Page extract ▸
▼
There's a reason the word "broke" is most commonly paired with "student," because anyone who has ever experienced college knows first-hand how wickedly difficult it is balancing financial loans, part-time jobs, classes, assignments, and a social life is, on top of trying to obtain the basic means of sustenance (gross cafeteria food and an eternal stock of ramen, mostly). In college I went weeks at a time depending on the generosity of saintly friends to get by without starving to death. Ingeniously, students at Chico State University (CSU) developed a phone app, Pocket Points, that rewards students with food for not incessantly checking their phones in class.

Developed by Rob Richardson and Mitch Gardner, Pocket Points identifies your location — to determine whether you're in an academic building — and keeps track of how long you go without checking your phone. As soon as a class begins, you open the app and lock your phone. The longer it stays locked, the more reward points you earn that can be redeemed at local participating stores and restaurants. And these aren't for slapdash fast food joints or Chinese hole in the walls where the smell of fried oil clings onto your very being; they're places like D.P. Dough, Underground Burgers & Crepes, and Pita Pit — a pretty sweet deal, if you ask me.

Though it takes about 20 minutes to earn a single point — an eternity, by 21st century standards — the more people use the app on campus, the faster the points accumulate.

Richardson — a computer science junior — and Gardner said they came up with the idea for the app after noticing that their peers were more fixated on their phones than the lectures they were in. Though they developed the app for CSU, a friend of theirs and a sophomore at Penn State, Emily Turner, has since brought Pocket Points to her school, too.

The CSU duo originally aimed for Pocket Points to be used by professors, allowing them to give students extra credit for not using their phones, but after realizing it wouldn't quite work, they turned their focus on students instead. The app has been a hit on both campuses, with 3,000 users in CSU and 1,000 in Penn State so far.

Patrick Smith/Getty Images News/Getty Images

Gardner, a business marketing senior, told Action News Now that they plan to expand Pocket Points to all CSU campuses, and develop one for Androids. And they have bigger plans for it, too. Gardner said:

We want to be the biggest coupon outlet in the country, and we think we can do that.
▲
What the task requires ▸
Using the article on the Pocket Points app, answer these short questions:
1. About how many minutes does it take to earn a single point?
2. Who brought the app to Penn State?
3. How many users does the app have at each of the two schools so far?

Data extracts ▸
▼
Computed values

## ZnIr5Mg2B2(110) slab [#127]
RPBE results
E_ads of OH (RPBE): -1.25 eV

## MgLi2B4C4 [#15]
r²SCAN+rVV10 results
K0: 163 GPa

## Be3Cu28Ge5 [#157]
LDA results
K0: 172 GPa

## Ta4PtZn2 [Cmmm]
r²SCAN results
K0: 210 GPa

Simulation summary

LDA gives monoclinic Al2Ti2C3 (C2/m, No. 12) (remark: doubtful: it includes the strain energy of another functional's geometry) a formation energy per atom of -0.35 eV/atom.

[HSE06] LuBiCl6 (P312): E_f = -1.74 eV per atom
[r2SCAN+rVV10] U₂AsP (C2/c) (remark: the crystal is unstable): energy release (−ΔE) for reaction with water ice = 2.45 eV per molecule
[PBE] Ni₂ZrTe₂ (I-42d): E_f = -0.58 eV per atom
[PBE] iodine (Pm-3m): ρ_calc = 5.08 g cm⁻³, decomposition energy ΔE_d (compound minus competing phases) = 321 meV atom⁻¹, cohesion energy = 0.99 eV per atom, total DOS at the Fermi energy = 1.35 per eV per atom [measured: I (Cmce): density = 4.9 g/cm³ (298 K, rounded value), cohesive energy = 1.11 eV per atom (0 K)]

Computed values

- Al4P2AsSb (R3m): PET-OMat-S (machine-learned potential) cell volume per atom 23.6 A^3/atom
- AlIn₂PAs₂ (No. 156), neutral As vacancy (next to 1 Al and 3 In), 24-atom supercell: HSE06 (remark: doubtful) net spin magnetisation per cell 0.500 μ_B, highest spin magnetic moment among all atomic sites 0.058 μ_B
- InGaS3 (R3c): LDA E_form -0.68 eV atom⁻¹
- SnSi₅N₈ (No. 6): GFN1-xTB (tight binding) G_H 73.44 GPa, E_VRH 188.9 GPa, ν (Hill average) 0.286, empirically predicted hardness H_V 11.09 GPa
- vacancy-ordered double perovskite Rb2TeCl6 (Fm-3m), (111) surface, 18.3 Å film: HSE06@PBE conduction band minimum below the vacuum level 3.22 eV
- Co₂CaP₂ (No. 139), (100)-oriented surface, 7.6 Å thick film: LDA workfunction 4.30 eV
- CsHSO₄ (No. 14), O-site F (site 3 of 4), substituted fraction x = 1/16: PBE+D3(BJ) net spin magnetisation per cell 1 μ_B, highest spin magnetic moment among all atomic sites 0.224 μ_B
- TaAs (No. 109), (100)-oriented surface, 3.5 Å thick film: PBE IP 4.90 eV
- Zr₂Hf₂S₅Se₃ (No. 8), ultrathin sheet, 2 layers thick: PBE+D3(BJ) energy of cleavage 0.43 J m⁻²
- SnHf2SiO8 (Pmmm): PBE electron effective mass m* 0.38 m_e
- Cs₂O (No. 166), (112̄0)-oriented surface, 10.7 Å thick film: r2SCAN IP 2.02 eV
- Fe₂LaAsN (No. 63), (100)-oriented surface, 5.8 Å thick film: PBEsol (remark: doubtful) mean NN distance 2.032 angstrom, vertical distance between the film's topmost and bottommost nuclei 3.933 angstrom, min. internuclear distance 1.700 angstrom
- Hf₂S (No. 194): PBE lattice constant a 3.386 angstrom, length of lattice vector c 11.82 angstrom [measured: a = 3.377, c = 11.851 Å (powder, X-ray diffraction)]
- beta-Sn₃N₄: PBEsol lowest zone-center optical phonon frequency (negative if imaginary) 35.40 cm⁻¹
- SnMg₂SiN₄ (No. 82), (100)-oriented surface, 9.5 Å thick film: PBE (remark: doubtful: the gap is so narrow that the bands may be crossed or inverted) calculated band gap 0.02 eV
- Ga₂AlN₃ (No. 42), ultrathin sheet, 3 layers thick: rVV10 energy of cleavage 0.43 J m⁻²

not the lowest form at this charge; without the cell's charged background, about 0.2 eV higher per unit of positive charge; with the core hole its sign may differ) | initial-state contribution to the In 1s binding energy shift from the average over In atoms in the defect-free film -0.30 eV | In 1s binding energy shift without final-state effects, relative to the same atom in the absence of the defect 0.12 eV
amorphous InGaZnO_x (In/Ga/Zn molar ratio 10/1/1), In atom (bonded to 5 O; 2.98 Å from the defect) at an O vacancy (charge 0; the missing O was bonded to 3 In; nearest metals In at 1.5 Å, In at 1.9 Å, In at 2.6 Å, In at 3.0 Å and In at 3.5 Å) | r²SCAN (remark: not checked against measurements; a learned potential made the glass; with the core hole its sign may differ) | initial-state contribution to the In 1s binding energy shift from the average over In atoms in the defect-free film 0.16 eV | In 1s binding energy shift without final-state effects, relative to the same atom in the absence of the defect 0.04 eV
amorphous indium zinc oxide with an atomic In:Zn ratio of 2:1, In atom (bonded to 6 O; 3.78 Å from the defect) at interstitial H (charge -1; as a hydroxyl; nearest metals Zn at 2.5 Å, Zn at 2.6 Å, In at 2.6 Å, In at 2.6 Å and In at 2.8 Å) | r²SCAN (remark: not checked against measurements; a learned potential made the glass; it may ionize in a larger cell; metals trap two of the electrons, and in HSE06 such forms are almost never as stable as charge +1; includes a lasting rearrangement of the glass; without the cell's charged background, about 0.2 eV higher per unit of positive charge; with the core hole its sign may differ) | initial-state contribution to the In 1s binding energy shift from the average over In atoms in the defect-free film 0.07 eV | In 1s binding energy shift without final-state effects, relative to the same atom in the absence of the defect 0.06 eV
amorphous indium zinc oxide with an atomic In:Zn ratio of 1:3, In atom (with a share of the trapped electrons; neighbours O at 2.08, 2.16 and 2.20 Å; nearest metal Zn at 2.57 Å; 4.0 Å from the defect) at interstitial H (charge -1; as a hydroxyl; nearest metals Zn at 2.2 Å, Zn at 2.3 Å, Zn at 2.4 Å, Zn at 2.6 Å and In at 2.8 Å) | r²SCAN (remark: not checked against measurements; a learned potential made the glass; it may ionize in a larger cell; metals trap two of the electrons, and in HSE06 such forms are almost never as stable as charge +1; without the cell's charged background, 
First-principles data

According to HSE06, a neutral Ga monovacancy (V_Ga) (4-fold site) in La2Ag4ZnGa3 [P-4m2, tetragonal] (30 atoms per supercell, pure elements as reference) (remark: doubtful: it includes the strain energy of another functional's geometry) has a formation enthalpy of 1.28 eV. At the PBEsol level, a neutral Ge antisite on the Al site (Ge_Al) in Y2FeAl4Ge2 [I4/mmm, tetragonal] (36 atoms per supercell, pure elements as reference) shows a formation enthalpy of 0.08 eV. At the PBEsol level, a neutral Rh monovacancy (V_Rh) in RhCo2 [Fd-3m, cubic] (Co-rich environment, 24 atoms per supercell) shows a formation enthalpy of 2.76 eV. At the SevenNet-0 (machine-learned potential) level, a neutral Se-on-Sb antisite (6-fold site) in a sheet of BiSb2GaSe6 (20-atom cell, from the pure elements) shows a formation enthalpy of 0.68 eV. According to HSE06, a neutral Ru monovacancy (V_Ru) in Nb2RuPd5 [Pbam, orthorhombic] (32 atoms per supercell, pure elements as reference) (remark: doubtful: it includes the strain energy of another functional's geometry) has a formation enthalpy of 2.84 eV. According to WC, a neutral Bi interstitial in Cs2SrMgBi2 [P-4m2] (24-atom cell, from the pure elements) (remark: doubtful: it includes the strain energy of another functional's geometry) has a formation enthalpy of 0.72 eV. According to PBEsol, a neutral Zn vacancy in Ag9Zn2Ga [P4/mmm] (24-atom cell, from the pure elements) has a formation enthalpy of 0.89 eV. At the PBEsol level, a neutral Sr monovacancy (V_Sr) (site 2 of 2) in Sr2CaSnTe4 [P2/m, monoclinic] (32 atoms per supercell, pure elements as reference) shows a formation enthalpy of 5.33 eV. At the HSE06 level, neutral interstitial B (B_i) in Hf5IrNi2 [Fmmm, orthorhombic] (32 atoms per supercell, pure elements as reference) (remark: doubtful: it includes the strain energy of another functional's geometry) shows a formation enthalpy of 0.04 eV. According to MACE-MPA-0 (machine-learned potential), a neutral C monovacancy (v_C) in V4C2Si [Cmcm, orthorhombic] (42 atoms per supercell, pure elements as reference) has a formation enthalpy of 1.42 eV. At the r²SCAN level, the neutral Cd self-interstitial (Cd_i) in MgCd2SeTe2 [C2, monoclinic] (24 atoms per supercell, pure elements as reference) (remark: doubtful) shows a formation enthalpy of 1.80 eV. At the optB86b-vdW level, a neutral Sn antisite on the Si site (Sn_Si) (site 4 of 5) in Sn2Si5C [Pm, monoclinic] (32 atoms per supercell, pure elements as reference) (remark: doubtful: it includes the strain energy of another functional's geometry) shows a formation enthalpy of -0.73 eV. At the r²SCAN level, a neutral Ge antisite on the As site (Ge_As) (8-fold site) in Hf2GeAs3 [P-4m2, tetragonal] (24 atoms per supercell, pure elements as reference) shows a formation enthalpy of 0.39 eV. At the PBEsol level, neutral interstitial O (O_i) in ordered InAs0.75Sb0.25 [P1, triclinic] (32 atoms per supercell, pure elements as reference) shows a formation enthalpy of -0.97 eV. According to PBEsol, a neutral P antisite on the Ag site (P_Ag) in Ca2AgZn2P3 [P63/mmc, hexagonal] (48 atoms per supercell, pure elements as reference) has a formation enthalpy of 0.92 eV. According to r²SCAN, a neutral Si monovacancy (V_Si) (site 5 of 6) in PtPd3Ni4Si8 [Pm, monoclinic] (32 atoms per supercell, pure elements as reference) has a formation enthalpy of 1.14 eV.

cubic GeO<sub>4</sub>Ti (F-43m, cubic) by PBEsol => calculated direct band gap 4.295 eV
tetragonal Cl<sub>5</sub>Cs<sub>3</sub>Zn (I4/mcm, tetragonal), constrained to the Rb<sub>3</sub>ZnCl<sub>5</sub> lattice by HSE06@PBE => calculated direct band gap 6.059 eV
orthorhombic Cd<sub>2</sub>SeTe<sub>2</sub>Zn (Imm2, orthorhombic), under +4.5% shear between [010] and [001] by HSE06@PBE => calculated direct band gap 1.469 eV
tetragonal AlH<sub>4</sub>Rb (I-4m2, tetragonal) by B3LYP => calculated direct band gap 5.866 eV
orthorhombic AlB<sub>3</sub>N<sub>4</sub> (Pmm2, orthorhombic) by PBEsol => calculated direct band gap 2.678 eV
Sr2HfSnO6 (P4/mmm), at 16 GPa by r2SCAN => calculated direct band gap 4.569 eV
rhombohedral GaInO<sub>3</sub> (R-3, rhombohedral) by PBEsol => calculated direct band gap 1.851 eV [measured: GaInO3 (β-Ga2O3 type, C2/m): band gap 3.3 eV (approximate)]
CuIn2PS2 (I-4m2) by SCAN => calculated direct band gap 0.202 eV
rhombohedral AlGa<sub>2</sub>InO<sub>6</sub> (R3, rhombohedral), -1.5% uniaxial strain parallel to [1-100] by PBE+D4 => calculated direct band gap 2.566 eV
cubic AlMg<sub>2</sub>O<sub>6</sub>Ta (Fm-3m, cubic) by HSE06@PBE => calculated direct band gap 3.208 eV
trigonal C<sub>6</sub>Si<sub>5</sub>Sn (P3m1, trigonal), (10-10) biaxial strain, ε = -2.4% by HSE03 => calculated direct band gap 3.072 eV
Mg2SSe (P-4m2), +0.5% uniaxial strain along [110] by vdW-DF2 => calculated direct band gap 2.701 eV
▲
Output ▸
1. About 20 minutes.
2. Emily Turner.
3. 3,000 in CSU and 1,000 in Penn State.